### What you are asked to do
Among the entries below, one line contains "mercury(II) bromide iodide" and another contains "neodymium scandate (Pnma)". Transcribe those two lines and every line between them, exactly.

Stored items:
Mg2Pd3In (P-3m1); DFT-r2SCAN; resistivity times mean free path along worst axis: 11.7 ×10⁻¹⁶ Ω m²
CsVOBr4 (C2); r2SCAN with spin–orbit coupling; valence spin splitting: 3 meV; conduction spin splitting: 0.00 meV
AgAs (P212121); DFT-r2SCAN; electrons per atom (filled shells, Ag 4d): 9.8; band centre from the Fermi level (filled shells, Ag 4d): -4.74 eV; electrons per atom (filled shells, As 4s): 1.7; band centre from the Fermi level (filled shells, As 4s): -11.12 eV; electrons per atom (filled shells, As 4p): 3.6; band centre from the Fermi level (filled shells, As 4p): -3.53 eV
ZnZr5Ge3 (P63/mcm); DFT-r2SCAN; field gradient Vzz (Zn): -1.63 ×10²¹ V/m²; field gradient's asymmetry (Zn): 0.00; quadrupole coupling size (Zn): 4.82 MHz; highest NQR line (Zn): 1.45 MHz; field gradient Vzz (Ge): -4.51 ×10²¹ V/m²; field gradient's asymmetry (Ge): 0.96
VTi3S6 (R-3); DFT-r2SCAN; field gradient Vzz (V): -0.26 ×10²¹ V/m²; field gradient's asymmetry (V): 0.42; quadrupole coupling size (V): 0.324 MHz; highest NQR line (V): 0.068 MHz; field gradient Vzz (S): -1.67 ×10²¹ V/m²; field gradient's asymmetry (S): 0.77
In2Pd2Ti3 (R-3m); DFT-r2SCAN; magnetisation: 0.39 T; spin polarisation at Fermi level: 46 %
Ni2CoV (I-4m2); DFT-r2SCAN; mean Bader basin volume (V): 9.2 Å³; mean Bader basin volume (Co): 11.5 Å³; mean Bader basin volume (Ni): 11.6 Å³
PtRh2V (P4/mmm); DFT-r2SCAN; formation energy: -0.47 eV per atom
double perovskite MgBa2TeO6; GW (G0W0@r2SCAN); calculated band gap: 4.74 eV
In2Rh3Mg (P-3m1); DFT-r2SCAN; nearest neighbours (Rh–In): 2.71 Å; nearest neighbours (Mg–Rh): 2.74 Å
HfInS2 (R3m); DFT-r2SCAN; unscreened plasma energy of free electrons: 3.96 eV; least unscreened plasma energy over polarisations: 1.48 eV; lowest plasmon: 2.11 eV; width of clear window above plasmon: 0.00 eV; sunlight absorbed by an opaque piece: 52 %; daylight through a 10 nm film: 81 %
tetragonal Na3SbS4 (P-421c), Mössbauer hyperfine parameters of 121Sb; DFT-r2SCAN; isomer shift against InSb (Sb): 2.72 mm/s; quadrupole coupling (Sb): -0.31 mm/s; field gradient Vzz (Sb): 0.70 ×10²¹ V/m²; field gradient's asymmetry (Sb): 0.00
La2ZrFe9 (R-3m); DFT-r2SCAN; mean Bader basin volume (La): 20.6 Å³; mean Bader basin volume (Zr): 15.5 Å³; mean Bader basin volume (Fe): 14.9 Å³
Ga3Pd2Y (P6/mmm); DFT-r2SCAN; interband ε2 (3 eV): 11; interband ε2 (5 eV): 9.4
CoCmO3 (R-3c); r2SCAN+U; field gradient Vzz (Co): -2.49 ×10²¹ V/m²; field gradient's asymmetry (Co): 0.00; quadrupole coupling size (Co): 25.3 MHz; highest NQR line (Co): 5.42 MHz; field gradient Vzz (O): 9.16 ×10²¹ V/m²; field gradient's asymmetry (O): 0.02
Mg2NiSbO6 (P21/m); r2SCAN+U; mean spins with what they induce (Ni): 1 μB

Computed values

Formula & Space group & System & Functional & Electron effective mass m* [m₀] & lab value \\
\hline
Na$_2$CaSbH & P4/mmm & - & r2SCAN+rVV10 & 0.46 & - \\
lead bromide iodide (PbIBr) & Pnma & - & r2SCAN+rVV10 & 0.68 & - \\
ordered Hg$_{0.5}$Cd$_{0.5}$I$_2$ & Pban & - & r²SCAN & 0.28 & - \\
Zn$_2$SeCl$_2$ & I-4m2 & - & r2SCAN+rVV10 & 0.29 & - \\
BiInS2Cl2 & P21/m & - & r²SCAN & 0.40 & - \\
silver iodide (AgI) & P6$_3$/mmc & - & r2SCAN+D4 & 0.20 & AgI (phase not stated): electron mass 0.53 m_e (weighted average over directions) \\
In$_6$Te$_2$Se$_7$ & P31m & - & PBE & 0.12 & - \\
HfZr$_2$Cl$_6$ & Cm & - & r2SCAN+rVV10 & 0.80 & - \\
ZrIBr & C2/m & - & r2SCAN+rVV10 & 1.15 & - \\
Sb$_2$SiO$_5$ & Cmc2$_1$ & - & r²SCAN & 0.52 & - \\
RbCu$_3$S$_2$ & C2/m & - & r2SCAN+rVV10 & 0.31 & - \\
Föppl-structure lithium peroxide & - & - & r²SCAN & 0.93 & - \\
lutetium oxysulfide (Lu$_2$O$_2$S) & P-3m1 & - & r²SCAN & 0.66 & - \\
Cs3Mn2GeCl9 & P-3m1 & - & r2SCAN+rVV10 & 1.16 & - \\
indium monosulfide (InS) & I4/mmm & - & r2SCAN+rVV10 & 0.33 & InS (orthorhombic, Pnnm): electron mass 0.4 m_e \\
zinc indium selenide (ZnIn$_2$Se$_4$) & P2$_1$/m & - & r²SCAN & 0.14 & - \\
TlIn3Br4 & Pmm2 & - & r²SCAN & 0.26 & - \\
SrGa2O4 & Pnma & - & r²SCAN & 0.31 & - \\
LaCd$_2$SbO$_6$ & P-1 & - & r²SCAN & 0.31 & - \\
Tl$_2$SnP$_2$S$_6$ & P-3 & - & r²SCAN & 0.42 & - \\
NaNbN$_2$ & P6$_3$/mmc & - & r2SCAN+rVV10 & 0.68 & - \\
mercury(II) bromide iodide (HgIBr) & Pmmn & - & r2SCAN+rVV10 & 0.24 & - \\
MgSb$_2$O$_4$ & P4$_2$/mbc & - & r²SCAN & 1.02 & - \\
CaIn$_2$N$_2$ & P6$_3$/mmc & carriers: both & HSE06 with spin-orbit coupling where it matters & 0.16 & - \\
Ca3AsN & Pnma & carriers: both & HSE06 with spin-orbit coupling where it matters & 0.43 & - \\
In3AsSe3 & P63mc & - & r2SCAN+rVV10 & 0.16 & - \\
Cs2CuSbCl6 & Fm-3m & - & r2SCAN+rVV10 & 0.38 & - \\
CsCl-type cesium iodide & - & - & r2SCAN+rVV10 & 0.55 & electron mass 0.42 m_e (CsCl type, band mass, not polaron mass) \\
Tl2SiS3 & P-1 & - & r²SCAN & 0.56 & - \\
LiCa$_2$Ta$_3$O$_{10}$ & I-4m2 & - & r²SCAN & 0.45 & - \\
Te2BrCl & C2/m & - & r²SCAN & 0.35 & - \\
calcium monophosphide (CaP) & P-62m & - & r²SCAN & 0.34 & - \\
Nb2B2C (R-3m) by DFT (PBE) → volume 10.1 Å³/atom
Ba3Al2N4 (Pnna) by r2SCAN meta-GGA → volume 17.7 Å³/atom
neodymium scandate (Pnma) by r2SCAN meta-GGA → volume 13.0 Å³/atom [observed: volume = 12.91 Å³/atom (diffraction)]
Co3YGe2 (P6/mmm) by r2SCAN meta-GGA → volume 14.3 Å³/atom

Computed values

DFT-r2SCAN run on marcasite-type NiSe2 (Pnnm, #58) finished: effective electron mass in the b direction = 0.81 m₀, electron effective mass along c = 1.2 m₀, electron effective mass along a = 1.7 m₀
r2SCAN+rVV10 run on C3H4BN2Cl3 (P-1, #2) finished: conduction-band effective mass at 6° from the a axis = 1.9 m₀, electron effective mass at 12° from the normal to the ac plane = 3.9 m₀, me* (16° from c*) = 8.1 m₀
DFT-r2SCAN run on KEu(NH2)4 (C2/c, #15) finished: electron effective mass in a direction tilted 14 degrees from the c axis = 5.1 m₀, me* (14° from a*) = 22 m₀
DFT-r2SCAN run on PbRhTeO6 (P-31c) finished: mn* parallel to the (001) plane = 5.4 m₀, electron effective mass along c = 8.6 m₀
DFT-r2SCAN run on KCd4P3 (R-3m, #166) finished: mn* parallel to the (001) plane = 0.070 m₀, electron effective mass along c = 0.33 m₀
DFT-r2SCAN run on ordered Hf0.875Zr0.125O2 (I-4m2, #119) finished: mn* parallel to the (001) plane = 1.1 m₀, electron effective mass along c = 2.6 m₀
r2SCAN+rVV10 run on C24H22I6S6 (P-1, #2) finished: electron effective mass along a direction 11° from [110] = 3.3 m₀, electron effective mass along a direction 17° from [011] = 14 m₀, me* (27° from a*) = 29 m₀
DFT-r2SCAN run on KLiCdO2 (C2/m, #12) finished: effective electron mass in the b direction = 0.36 m₀, me* (15° from a*) = 0.41 m₀, electron effective mass in a direction tilted 15 degrees from the c axis = 0.56 m₀
r2SCAN+rVV10 run on C14H20CoN18S2 (P-1, #2) finished: electron effective mass along [1−11] = 14 m₀
r2SCAN+rVV10 run on TlPmMgBr6 (P-31c, #163) finished: mn* parallel to the (001) plane = 1.0 m₀, electron effective mass along c = 2.2 m₀
r2SCAN+rVV10 run on C8H4CaO4 (P21/c, #14) finished: me* (5° from a*) = 4.1 m₀, effective electron mass in the b direction = 12 m₀, electron effective mass in a direction tilted 5 degrees from the c axis = 24 m₀
r2SCAN+rVV10 run on (NH4)2TiF6 (P-3m1) finished: mn* parallel to the (001) plane = 24 m₀
DFT-r2SCAN run on Sr3Ga2N4 (C2/c, #15) finished: effective electron mass in the b direction = 0.23 m₀, electron effective mass in a direction tilted 27 degrees from the c axis = 0.25 m₀, electron effective mass along a direction 2° from [101] = 0.31 m₀
DFT-r2SCAN run on K2AgF3 (Immm, #71) finished: electron effective mass along a = 0.55 m₀, effective electron mass in the b direction = 0.60 m₀, electron effective mass along c = 0.66 m₀
r2SCAN+rVV10 run on C2HAg2ClN2S2 (P21/c) finished: effective electron mass in the b direction = 3.6 m₀, electron effective mass perpendicular to the bc plane = 6.8 m₀
r2SCAN+rVV10 run on C12H26Cl2N2O4Pd (P-1, #2) finished: electron effective mass along a direction 2° from [1−10] = 5.0 m₀, electron effective mass along a direction 12° from [110] = 20 m₀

| Compound | Case | Theory | Remark | Log10 of the lowest-barrier hop's rate per second (charge -1, H moves among the metals, at 100 °C) | Log10 of the lowest-barrier hop's rate per second (charge -1, H moves among the metals, at 250 °C) | Log10 of the lowest-barrier hop's rate per second (charge -1, H moves among the metals, at 400 °C) |
|---|---|---|---|---|---|---|
| interstitial hydrogen in amorphous InGaZnO₄ | mean over sites | HSE06 + transition-state theory with r²SCAN prefactors | a learned potential made the glass; not checked against measurements; in r2SCAN it would probably ionise first at some sites | 2.6 | 5.6 | 7.3 |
DFT results

| Crystal | Symmetry | Case | Functional | Remark | Calculated band gap [eV] | lab value |
|---|---|---|---|---|---|---|
| tetragonal SnGeSi₄ | I4̄m2 | +4.5% biaxial strain in the (001) plane | TASK | doubtful: so small a gap may close between the k-points | 0.06 | - |
| AlBAs2 | P-4m2 | +1% biaxial strain in the (001) plane | GW (G₀W₀@PBE) | - | 1.26 | - |
| tetragonal KLiS | P4/nmm | - | PBEsol | - | 3.14 | - |
| MgGeN2 | P3m1 | - | HSE06 | - | 1.43 | MgGeN2 (Pna21): band gap = 4.28 eV (film, optical transmittance) |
{"formula": "InIrRhZr", "sg": "I-4m2, No. 119", "xc": "r²SCAN", "absorption cross section per unit volume of a small sphere in water from 400 to 700 nm [μm²/μm³]": 12, "absorption cross section per unit volume of a small sphere in water from 700 to 1350 nm [μm²/μm³]": 4.3}
{"formula": "ZnNiVO9P2", "sg": "Pnma, No. 62", "xc": "r²SCAN+U", "3p-projected electron count per P site in the occupied bands": 1.0, "band center ε_3p − E_VBM of occupied P states [eV]": -6.42, "2p-projected electron count per O site in the occupied bands": 5.0, "band center ε_2p − E_VBM of occupied O states [eV]": -4.18}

Computed values

Q: What does PBEsol give for B₄Ce (#127)?
A: The modulus of rigidity (G) is 176 GPa and the Young's modulus E is 404 GPa.

Q: What does PBEsol give for Ti2GeSi3 (Pmmn)?
A: The modulus of rigidity (G) is 106 GPa and the Young's modulus E is 253 GPa.

Task: estimate the r²SCAN+rVV10 result for TlNiS (P21/c).
Answer: modulus of rigidity (G) 16 GPa and Young's modulus E 43 GPa

Task: estimate the r2SCAN result for ordered Mg₁.₅Zn₀.₅Ag₃ (#11).
Answer: modulus of rigidity (G) 24 GPa and Young's modulus E 65 GPa

Q: What does r²SCAN+D4 give for Nb₂SSe₂ (#11)?
A: The modulus of rigidity (G) is 51 GPa and the Young's modulus E is 127 GPa.

Q: What does r²SCAN+rVV10 give for CsMgTl₁₁ (#12)?
A: The modulus of rigidity (G) is 9 GPa and the Young's modulus E is 24 GPa.

Task: estimate the r2SCAN result for LiO₂Sm (#14).
Answer: modulus of rigidity (G) 68 GPa and Young's modulus E 172 GPa

Q: What does r²SCAN+rVV10 give for Bi₂Sr (#12)?
A: The modulus of rigidity (G) is 14 GPa and the Young's modulus E is 37 GPa.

### The answer
mercury(II) bromide iodide (HgIBr) & Pmmn & - & r2SCAN+rVV10 & 0.24 & - \\
MgSb$_2$O$_4$ & P4$_2$/mbc & - & r²SCAN & 1.02 & - \\
CaIn$_2$N$_2$ & P6$_3$/mmc & carriers: both & HSE06 with spin-orbit coupling where it matters & 0.16 & - \\
Ca3AsN & Pnma & carriers: both & HSE06 with spin-orbit coupling where it matters & 0.43 & - \\
In3AsSe3 & P63mc & - & r2SCAN+rVV10 & 0.16 & - \\
Cs2CuSbCl6 & Fm-3m & - & r2SCAN+rVV10 & 0.38 & - \\
CsCl-type cesium iodide & - & - & r2SCAN+rVV10 & 0.55 & electron mass 0.42 m_e (CsCl type, band mass, not polaron mass) \\
Tl2SiS3 & P-1 & - & r²SCAN & 0.56 & - \\
LiCa$_2$Ta$_3$O$_{10}$ & I-4m2 & - & r²SCAN & 0.45 & - \\
Te2BrCl & C2/m & - & r²SCAN & 0.35 & - \\
calcium monophosphide (CaP) & P-62m & - & r²SCAN & 0.34 & - \\
Nb2B2C (R-3m) by DFT (PBE) → volume 10.1 Å³/atom
Ba3Al2N4 (Pnna) by r2SCAN meta-GGA → volume 17.7 Å³/atom
neodymium scandate (Pnma) by r2SCAN meta-GGA → volume 13.0 Å³/atom [observed: volume = 12.91 Å³/atom (diffraction)]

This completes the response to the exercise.